#### [WORK TO COMPLETE]
Among the entries below, find the lines holding "type" and copy them.

#### [RECORDS FOR THIS TASK]
■ ■ ■ ■ ■ ■ ■

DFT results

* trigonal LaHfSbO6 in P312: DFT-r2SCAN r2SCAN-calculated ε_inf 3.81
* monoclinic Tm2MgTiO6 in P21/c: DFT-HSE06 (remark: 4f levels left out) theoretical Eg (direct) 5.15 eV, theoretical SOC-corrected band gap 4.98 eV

■ ■ ■ ■ ■ ■ ■

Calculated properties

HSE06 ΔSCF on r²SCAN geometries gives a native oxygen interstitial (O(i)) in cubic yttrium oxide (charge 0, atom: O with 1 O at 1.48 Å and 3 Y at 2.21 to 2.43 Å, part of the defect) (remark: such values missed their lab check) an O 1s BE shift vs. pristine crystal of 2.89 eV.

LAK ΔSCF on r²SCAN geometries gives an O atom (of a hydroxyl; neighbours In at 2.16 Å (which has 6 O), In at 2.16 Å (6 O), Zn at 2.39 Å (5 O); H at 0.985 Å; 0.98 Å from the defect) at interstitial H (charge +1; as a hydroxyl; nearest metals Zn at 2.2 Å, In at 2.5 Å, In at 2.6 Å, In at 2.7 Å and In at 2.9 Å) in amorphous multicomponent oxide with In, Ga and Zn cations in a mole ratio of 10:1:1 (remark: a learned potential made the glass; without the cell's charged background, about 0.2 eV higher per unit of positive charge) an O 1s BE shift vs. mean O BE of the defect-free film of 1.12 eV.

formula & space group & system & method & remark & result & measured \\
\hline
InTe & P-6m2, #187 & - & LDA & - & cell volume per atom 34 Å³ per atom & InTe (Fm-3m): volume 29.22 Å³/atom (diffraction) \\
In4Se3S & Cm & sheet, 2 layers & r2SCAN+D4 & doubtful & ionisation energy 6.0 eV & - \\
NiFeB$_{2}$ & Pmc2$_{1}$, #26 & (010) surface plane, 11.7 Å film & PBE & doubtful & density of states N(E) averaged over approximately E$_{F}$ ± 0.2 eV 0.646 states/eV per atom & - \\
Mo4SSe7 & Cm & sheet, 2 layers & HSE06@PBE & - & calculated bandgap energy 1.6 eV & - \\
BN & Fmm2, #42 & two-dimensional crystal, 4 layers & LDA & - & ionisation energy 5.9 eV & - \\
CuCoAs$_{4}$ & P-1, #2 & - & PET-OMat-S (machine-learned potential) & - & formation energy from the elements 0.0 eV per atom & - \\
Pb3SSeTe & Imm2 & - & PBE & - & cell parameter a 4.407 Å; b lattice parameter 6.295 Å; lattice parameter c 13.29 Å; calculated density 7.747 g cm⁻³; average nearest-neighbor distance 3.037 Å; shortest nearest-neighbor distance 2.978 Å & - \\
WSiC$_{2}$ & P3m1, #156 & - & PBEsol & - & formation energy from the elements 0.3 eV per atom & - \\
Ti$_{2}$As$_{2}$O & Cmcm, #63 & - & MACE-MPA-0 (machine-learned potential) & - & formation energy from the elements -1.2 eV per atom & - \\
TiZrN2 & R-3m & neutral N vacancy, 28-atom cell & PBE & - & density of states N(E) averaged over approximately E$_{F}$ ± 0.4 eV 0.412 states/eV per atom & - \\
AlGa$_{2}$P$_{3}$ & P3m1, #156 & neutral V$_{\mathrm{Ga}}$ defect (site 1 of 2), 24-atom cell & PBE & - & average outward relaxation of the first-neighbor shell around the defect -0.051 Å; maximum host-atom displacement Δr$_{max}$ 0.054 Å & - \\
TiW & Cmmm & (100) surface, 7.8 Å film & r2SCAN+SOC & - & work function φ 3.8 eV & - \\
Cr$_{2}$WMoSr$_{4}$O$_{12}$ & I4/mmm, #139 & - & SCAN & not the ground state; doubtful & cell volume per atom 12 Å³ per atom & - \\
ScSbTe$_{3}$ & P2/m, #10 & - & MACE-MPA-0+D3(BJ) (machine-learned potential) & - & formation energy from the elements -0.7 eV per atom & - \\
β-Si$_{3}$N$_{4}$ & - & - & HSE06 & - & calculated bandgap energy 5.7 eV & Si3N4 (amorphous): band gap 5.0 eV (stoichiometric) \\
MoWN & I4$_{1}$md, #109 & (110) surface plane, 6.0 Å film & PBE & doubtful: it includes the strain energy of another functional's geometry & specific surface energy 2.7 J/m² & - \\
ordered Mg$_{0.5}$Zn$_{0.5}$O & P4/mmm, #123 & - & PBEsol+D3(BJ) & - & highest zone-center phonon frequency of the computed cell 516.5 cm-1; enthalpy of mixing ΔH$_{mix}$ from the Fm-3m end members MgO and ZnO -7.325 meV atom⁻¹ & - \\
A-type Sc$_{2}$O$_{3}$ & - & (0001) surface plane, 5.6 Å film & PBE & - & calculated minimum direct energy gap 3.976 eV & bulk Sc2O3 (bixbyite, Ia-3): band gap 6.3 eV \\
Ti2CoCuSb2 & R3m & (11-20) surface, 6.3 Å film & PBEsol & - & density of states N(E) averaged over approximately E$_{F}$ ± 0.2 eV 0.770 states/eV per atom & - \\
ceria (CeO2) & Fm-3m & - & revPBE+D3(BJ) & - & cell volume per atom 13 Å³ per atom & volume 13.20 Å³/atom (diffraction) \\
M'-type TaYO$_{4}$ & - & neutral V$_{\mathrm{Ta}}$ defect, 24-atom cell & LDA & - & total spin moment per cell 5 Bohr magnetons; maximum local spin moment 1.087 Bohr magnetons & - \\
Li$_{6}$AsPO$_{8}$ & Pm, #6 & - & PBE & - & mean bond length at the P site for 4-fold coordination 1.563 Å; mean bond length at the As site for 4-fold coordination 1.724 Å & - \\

■ ■ ■ ■ ■ ■ ■

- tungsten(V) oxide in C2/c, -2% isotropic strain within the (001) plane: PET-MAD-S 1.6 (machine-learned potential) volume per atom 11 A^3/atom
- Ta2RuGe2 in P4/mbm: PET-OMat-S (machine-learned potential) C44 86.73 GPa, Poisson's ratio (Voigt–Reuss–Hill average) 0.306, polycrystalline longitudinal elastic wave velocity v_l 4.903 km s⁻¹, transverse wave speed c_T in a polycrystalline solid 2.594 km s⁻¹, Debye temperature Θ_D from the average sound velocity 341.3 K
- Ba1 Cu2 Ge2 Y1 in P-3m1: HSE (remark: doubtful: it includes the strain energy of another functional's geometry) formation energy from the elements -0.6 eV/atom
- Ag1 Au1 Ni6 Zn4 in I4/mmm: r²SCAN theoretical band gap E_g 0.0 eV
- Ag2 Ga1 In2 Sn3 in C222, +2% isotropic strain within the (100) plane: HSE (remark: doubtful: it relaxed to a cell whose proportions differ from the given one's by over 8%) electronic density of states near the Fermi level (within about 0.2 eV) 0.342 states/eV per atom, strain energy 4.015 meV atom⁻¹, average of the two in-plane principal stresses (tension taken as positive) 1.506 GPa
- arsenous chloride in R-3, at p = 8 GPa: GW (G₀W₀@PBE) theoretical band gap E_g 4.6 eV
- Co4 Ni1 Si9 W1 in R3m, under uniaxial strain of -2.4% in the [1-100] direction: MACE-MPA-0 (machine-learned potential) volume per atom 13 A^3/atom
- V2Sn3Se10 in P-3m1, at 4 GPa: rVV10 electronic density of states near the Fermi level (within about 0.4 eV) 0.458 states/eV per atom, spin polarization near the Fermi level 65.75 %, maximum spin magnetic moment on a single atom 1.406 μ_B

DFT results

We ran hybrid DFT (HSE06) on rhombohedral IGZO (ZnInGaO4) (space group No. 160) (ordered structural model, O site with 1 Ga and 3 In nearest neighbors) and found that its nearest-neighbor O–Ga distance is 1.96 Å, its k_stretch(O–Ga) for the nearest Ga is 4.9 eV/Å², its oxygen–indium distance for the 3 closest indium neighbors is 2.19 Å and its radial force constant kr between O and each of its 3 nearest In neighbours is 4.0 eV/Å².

■ ■ ■ ■ ■ ■ ■

#### [RESPONSE AREA]
A-type Sc$_{2}$O$_{3}$ & - & (0001) surface plane, 5.6 Å film & PBE & - & calculated minimum direct energy gap 3.976 eV & bulk Sc2O3 (bixbyite, Ia-3): band gap 6.3 eV \\
M'-type TaYO$_{4}$ & - & neutral V$_{\mathrm{Ta}}$ defect, 24-atom cell & LDA & - & total spin moment per cell 5 Bohr magnetons; maximum local spin moment 1.087 Bohr magnetons & - \\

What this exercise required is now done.